Your answer must be an exact copy of the listing.

Given information:
......
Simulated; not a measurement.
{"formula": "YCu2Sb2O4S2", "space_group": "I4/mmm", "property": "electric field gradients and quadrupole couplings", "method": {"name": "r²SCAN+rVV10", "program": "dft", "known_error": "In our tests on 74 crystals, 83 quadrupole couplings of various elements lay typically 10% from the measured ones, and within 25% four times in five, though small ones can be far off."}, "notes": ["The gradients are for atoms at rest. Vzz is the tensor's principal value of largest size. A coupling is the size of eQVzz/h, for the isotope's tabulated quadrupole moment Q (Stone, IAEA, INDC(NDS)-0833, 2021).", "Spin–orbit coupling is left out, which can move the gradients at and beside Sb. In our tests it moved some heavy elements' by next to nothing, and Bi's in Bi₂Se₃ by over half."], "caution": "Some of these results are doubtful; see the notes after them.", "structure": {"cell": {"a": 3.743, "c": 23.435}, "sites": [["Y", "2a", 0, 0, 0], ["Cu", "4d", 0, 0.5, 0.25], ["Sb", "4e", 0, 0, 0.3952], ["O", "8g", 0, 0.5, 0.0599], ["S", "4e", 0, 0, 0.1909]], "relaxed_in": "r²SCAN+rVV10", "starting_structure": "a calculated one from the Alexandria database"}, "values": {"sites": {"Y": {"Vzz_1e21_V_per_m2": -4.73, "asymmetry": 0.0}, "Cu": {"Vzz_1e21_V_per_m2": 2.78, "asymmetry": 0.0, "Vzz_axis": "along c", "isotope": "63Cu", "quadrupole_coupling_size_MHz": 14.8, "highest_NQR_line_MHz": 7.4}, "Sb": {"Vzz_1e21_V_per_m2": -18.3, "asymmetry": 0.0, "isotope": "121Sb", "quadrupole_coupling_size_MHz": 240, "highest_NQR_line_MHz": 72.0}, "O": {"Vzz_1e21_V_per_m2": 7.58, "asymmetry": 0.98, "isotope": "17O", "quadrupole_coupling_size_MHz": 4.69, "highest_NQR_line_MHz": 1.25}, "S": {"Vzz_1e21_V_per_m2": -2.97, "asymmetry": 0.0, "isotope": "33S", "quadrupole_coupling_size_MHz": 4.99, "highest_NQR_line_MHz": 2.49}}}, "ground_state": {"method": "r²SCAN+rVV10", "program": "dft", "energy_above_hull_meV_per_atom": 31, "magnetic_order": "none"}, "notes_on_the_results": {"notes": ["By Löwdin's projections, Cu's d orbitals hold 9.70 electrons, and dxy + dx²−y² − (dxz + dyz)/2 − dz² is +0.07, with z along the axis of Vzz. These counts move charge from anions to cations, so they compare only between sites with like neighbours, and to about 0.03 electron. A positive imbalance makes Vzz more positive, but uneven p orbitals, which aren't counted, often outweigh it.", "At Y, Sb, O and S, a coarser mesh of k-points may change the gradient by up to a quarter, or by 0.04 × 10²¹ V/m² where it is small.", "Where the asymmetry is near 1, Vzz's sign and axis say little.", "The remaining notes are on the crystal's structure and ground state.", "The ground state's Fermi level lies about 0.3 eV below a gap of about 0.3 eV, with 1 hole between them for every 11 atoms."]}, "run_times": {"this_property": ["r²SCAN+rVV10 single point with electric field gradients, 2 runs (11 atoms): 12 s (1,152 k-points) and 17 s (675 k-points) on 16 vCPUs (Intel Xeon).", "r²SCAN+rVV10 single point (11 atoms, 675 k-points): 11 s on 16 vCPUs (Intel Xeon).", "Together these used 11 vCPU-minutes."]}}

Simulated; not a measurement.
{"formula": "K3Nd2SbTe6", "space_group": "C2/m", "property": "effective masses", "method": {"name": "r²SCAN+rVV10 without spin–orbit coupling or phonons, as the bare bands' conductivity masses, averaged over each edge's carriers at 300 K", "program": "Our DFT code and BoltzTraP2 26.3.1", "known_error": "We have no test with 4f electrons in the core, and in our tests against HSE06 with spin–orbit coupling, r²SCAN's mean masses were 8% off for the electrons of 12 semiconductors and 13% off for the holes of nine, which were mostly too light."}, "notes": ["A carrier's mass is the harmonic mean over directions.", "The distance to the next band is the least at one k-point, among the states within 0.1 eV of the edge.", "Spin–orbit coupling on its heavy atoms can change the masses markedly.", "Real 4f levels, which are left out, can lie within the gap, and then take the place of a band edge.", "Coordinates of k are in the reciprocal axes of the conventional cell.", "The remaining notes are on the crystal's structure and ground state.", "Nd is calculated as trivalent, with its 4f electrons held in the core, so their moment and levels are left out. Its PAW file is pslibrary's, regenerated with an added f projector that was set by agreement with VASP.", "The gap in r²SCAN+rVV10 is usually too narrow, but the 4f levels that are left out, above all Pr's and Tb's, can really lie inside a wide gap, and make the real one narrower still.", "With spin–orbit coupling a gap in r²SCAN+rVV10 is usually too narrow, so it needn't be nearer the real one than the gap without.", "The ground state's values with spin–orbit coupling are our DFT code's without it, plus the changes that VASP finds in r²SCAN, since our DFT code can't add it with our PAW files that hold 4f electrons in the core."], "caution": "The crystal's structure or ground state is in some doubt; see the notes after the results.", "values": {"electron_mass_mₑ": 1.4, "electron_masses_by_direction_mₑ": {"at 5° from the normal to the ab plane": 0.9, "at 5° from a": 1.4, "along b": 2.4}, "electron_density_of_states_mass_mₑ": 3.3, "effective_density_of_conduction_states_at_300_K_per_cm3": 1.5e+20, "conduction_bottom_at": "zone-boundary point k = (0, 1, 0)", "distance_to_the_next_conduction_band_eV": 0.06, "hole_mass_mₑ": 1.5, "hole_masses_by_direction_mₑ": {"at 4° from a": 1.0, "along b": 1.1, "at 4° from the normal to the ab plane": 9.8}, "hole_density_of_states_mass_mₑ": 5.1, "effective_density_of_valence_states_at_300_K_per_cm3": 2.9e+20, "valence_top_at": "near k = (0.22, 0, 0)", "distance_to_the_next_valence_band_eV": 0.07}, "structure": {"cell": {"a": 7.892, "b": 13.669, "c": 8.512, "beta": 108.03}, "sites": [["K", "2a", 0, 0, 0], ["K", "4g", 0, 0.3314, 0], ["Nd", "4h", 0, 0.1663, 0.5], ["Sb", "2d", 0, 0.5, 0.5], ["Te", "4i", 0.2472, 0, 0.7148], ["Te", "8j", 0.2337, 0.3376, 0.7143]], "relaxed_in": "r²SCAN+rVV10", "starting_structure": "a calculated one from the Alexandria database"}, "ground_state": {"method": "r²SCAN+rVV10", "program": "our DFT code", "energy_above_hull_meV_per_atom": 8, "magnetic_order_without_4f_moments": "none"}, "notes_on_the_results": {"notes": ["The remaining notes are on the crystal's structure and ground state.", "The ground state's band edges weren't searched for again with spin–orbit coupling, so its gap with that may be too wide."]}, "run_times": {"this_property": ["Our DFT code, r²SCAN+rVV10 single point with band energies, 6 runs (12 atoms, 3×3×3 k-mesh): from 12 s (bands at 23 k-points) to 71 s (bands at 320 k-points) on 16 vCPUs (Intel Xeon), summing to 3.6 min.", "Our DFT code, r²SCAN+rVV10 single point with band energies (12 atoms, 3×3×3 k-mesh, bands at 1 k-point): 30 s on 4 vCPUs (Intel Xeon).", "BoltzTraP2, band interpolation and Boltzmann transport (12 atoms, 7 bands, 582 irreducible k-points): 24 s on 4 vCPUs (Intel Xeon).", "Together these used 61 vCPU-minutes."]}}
......
Task answer:
Simulated; not a measurement.
{"formula": "YCu2Sb2O4S2", "space_group": "I4/mmm", "property": "electric field gradients and quadrupole couplings", "method": {"name": "r²SCAN+rVV10", "program": "dft", "known_error": "In our tests on 74 crystals, 83 quadrupole couplings of various elements lay typically 10% from the measured ones, and within 25% four times in five, though small ones can be far off."}, "notes": ["The gradients are for atoms at rest. Vzz is the tensor's principal value of largest size. A coupling is the size of eQVzz/h, for the isotope's tabulated quadrupole moment Q (Stone, IAEA, INDC(NDS)-0833, 2021).", "Spin–orbit coupling is left out, which can move the gradients at and beside Sb. In our tests it moved some heavy elements' by next to nothing, and Bi's in Bi₂Se₃ by over half."], "caution": "Some of these results are doubtful; see the notes after them.", "structure": {"cell": {"a": 3.743, "c": 23.435}, "sites": [["Y", "2a", 0, 0, 0], ["Cu", "4d", 0, 0.5, 0.25], ["Sb", "4e", 0, 0, 0.3952], ["O", "8g", 0, 0.5, 0.0599], ["S", "4e", 0, 0, 0.1909]], "relaxed_in": "r²SCAN+rVV10", "starting_structure": "a calculated one from the Alexandria database"}, "values": {"sites": {"Y": {"Vzz_1e21_V_per_m2": -4.73, "asymmetry": 0.0}, "Cu": {"Vzz_1e21_V_per_m2": 2.78, "asymmetry": 0.0, "Vzz_axis": "along c", "isotope": "63Cu", "quadrupole_coupling_size_MHz": 14.8, "highest_NQR_line_MHz": 7.4}, "Sb": {"Vzz_1e21_V_per_m2": -18.3, "asymmetry": 0.0, "isotope": "121Sb", "quadrupole_coupling_size_MHz": 240, "highest_NQR_line_MHz": 72.0}, "O": {"Vzz_1e21_V_per_m2": 7.58, "asymmetry": 0.98, "isotope": "17O", "quadrupole_coupling_size_MHz": 4.69, "highest_NQR_line_MHz": 1.25}, "S": {"Vzz_1e21_V_per_m2": -2.97, "asymmetry": 0.0, "isotope": "33S", "quadrupole_coupling_size_MHz": 4.99, "highest_NQR_line_MHz": 2.49}}}, "ground_state": {"method": "r²SCAN+rVV10", "program": "dft", "energy_above_hull_meV_per_atom": 31, "magnetic_order": "none"}, "notes_on_the_results": {"notes": ["By Löwdin's projections, Cu's d orbitals hold 9.70 electrons, and dxy + dx²−y² − (dxz + dyz)/2 − dz² is +0.07, with z along the axis of Vzz. These counts move charge from anions to cations, so they compare only between sites with like neighbours, and to about 0.03 electron. A positive imbalance makes Vzz more positive, but uneven p orbitals, which aren't counted, often outweigh it.", "At Y, Sb, O and S, a coarser mesh of k-points may change the gradient by up to a quarter, or by 0.04 × 10²¹ V/m² where it is small.", "Where the asymmetry is near 1, Vzz's sign and axis say little.", "The remaining notes are on the crystal's structure and ground state.", "The ground state's Fermi level lies about 0.3 eV below a gap of about 0.3 eV, with 1 hole between them for every 11 atoms."]}, "run_times": {"this_property": ["r²SCAN+rVV10 single point with electric field gradients, 2 runs (11 atoms): 12 s (1,152 k-points) and 17 s (675 k-points) on 16 vCPUs (Intel Xeon).", "r²SCAN+rVV10 single point (11 atoms, 675 k-points): 11 s on 16 vCPUs (Intel Xeon).", "Together these used 11 vCPU-minutes."]}}

Simulated; not a measurement.
{"formula": "K3Nd2SbTe6", "space_group": "C2/m", "property": "effective masses", "method": {"name": "r²SCAN+rVV10 without spin–orbit coupling or phonons, as the bare bands' conductivity masses, averaged over each edge's carriers at 300 K", "program": "Our DFT code and BoltzTraP2 26.3.1", "known_error": "We have no test with 4f electrons in the core, and in our tests against HSE06 with spin–orbit coupling, r²SCAN's mean masses were 8% off for the electrons of 12 semiconductors and 13% off for the holes of nine, which were mostly too light."}, "notes": ["A carrier's mass is the harmonic mean over directions.", "The distance to the next band is the least at one k-point, among the states within 0.1 eV of the edge.", "Spin–orbit coupling on its heavy atoms can change the masses markedly.", "Real 4f levels, which are left out, can lie within the gap, and then take the place of a band edge.", "Coordinates of k are in the reciprocal axes of the conventional cell.", "The remaining notes are on the crystal's structure and ground state.", "Nd is calculated as trivalent, with its 4f electrons held in the core, so their moment and levels are left out. Its PAW file is pslibrary's, regenerated with an added f projector that was set by agreement with VASP.", "The gap in r²SCAN+rVV10 is usually too narrow, but the 4f levels that are left out, above all Pr's and Tb's, can really lie inside a wide gap, and make the real one narrower still.", "With spin–orbit coupling a gap in r²SCAN+rVV10 is usually too narrow, so it needn't be nearer the real one than the gap without.", "The ground state's values with spin–orbit coupling are our DFT code's without it, plus the changes that VASP finds in r²SCAN, since our DFT code can't add it with our PAW files that hold 4f electrons in the core."], "caution": "The crystal's structure or ground state is in some doubt; see the notes after the results.", "values": {"electron_mass_mₑ": 1.4, "electron_masses_by_direction_mₑ": {"at 5° from the normal to the ab plane": 0.9, "at 5° from a": 1.4, "along b": 2.4}, "electron_density_of_states_mass_mₑ": 3.3, "effective_density_of_conduction_states_at_300_K_per_cm3": 1.5e+20, "conduction_bottom_at": "zone-boundary point k = (0, 1, 0)", "distance_to_the_next_conduction_band_eV": 0.06, "hole_mass_mₑ": 1.5, "hole_masses_by_direction_mₑ": {"at 4° from a": 1.0, "along b": 1.1, "at 4° from the normal to the ab plane": 9.8}, "hole_density_of_states_mass_mₑ": 5.1, "effective_density_of_valence_states_at_300_K_per_cm3": 2.9e+20, "valence_top_at": "near k = (0.22, 0, 0)", "distance_to_the_next_valence_band_eV": 0.07}, "structure": {"cell": {"a": 7.892, "b": 13.669, "c": 8.512, "beta": 108.03}, "sites": [["K", "2a", 0, 0, 0], ["K", "4g", 0, 0.3314, 0], ["Nd", "4h", 0, 0.1663, 0.5], ["Sb", "2d", 0, 0.5, 0.5], ["Te", "4i", 0.2472, 0, 0.7148], ["Te", "8j", 0.2337, 0.3376, 0.7143]], "relaxed_in": "r²SCAN+rVV10", "starting_structure": "a calculated one from the Alexandria database"}, "ground_state": {"method": "r²SCAN+rVV10", "program": "our DFT code", "energy_above_hull_meV_per_atom": 8, "magnetic_order_without_4f_moments": "none"}, "notes_on_the_results": {"notes": ["The remaining notes are on the crystal's structure and ground state.", "The ground state's band edges weren't searched for again with spin–orbit coupling, so its gap with that may be too wide."]}, "run_times": {"this_property": ["Our DFT code, r²SCAN+rVV10 single point with band energies, 6 runs (12 atoms, 3×3×3 k-mesh): from 12 s (bands at 23 k-points) to 71 s (bands at 320 k-points) on 16 vCPUs (Intel Xeon), summing to 3.6 min.", "Our DFT code, r²SCAN+rVV10 single point with band energies (12 atoms, 3×3×3 k-mesh, bands at 1 k-point): 30 s on 4 vCPUs (Intel Xeon).", "BoltzTraP2, band interpolation and Boltzmann transport (12 atoms, 7 bands, 582 irreducible k-points): 24 s on 4 vCPUs (Intel Xeon).", "Together these used 61 vCPU-minutes."]}}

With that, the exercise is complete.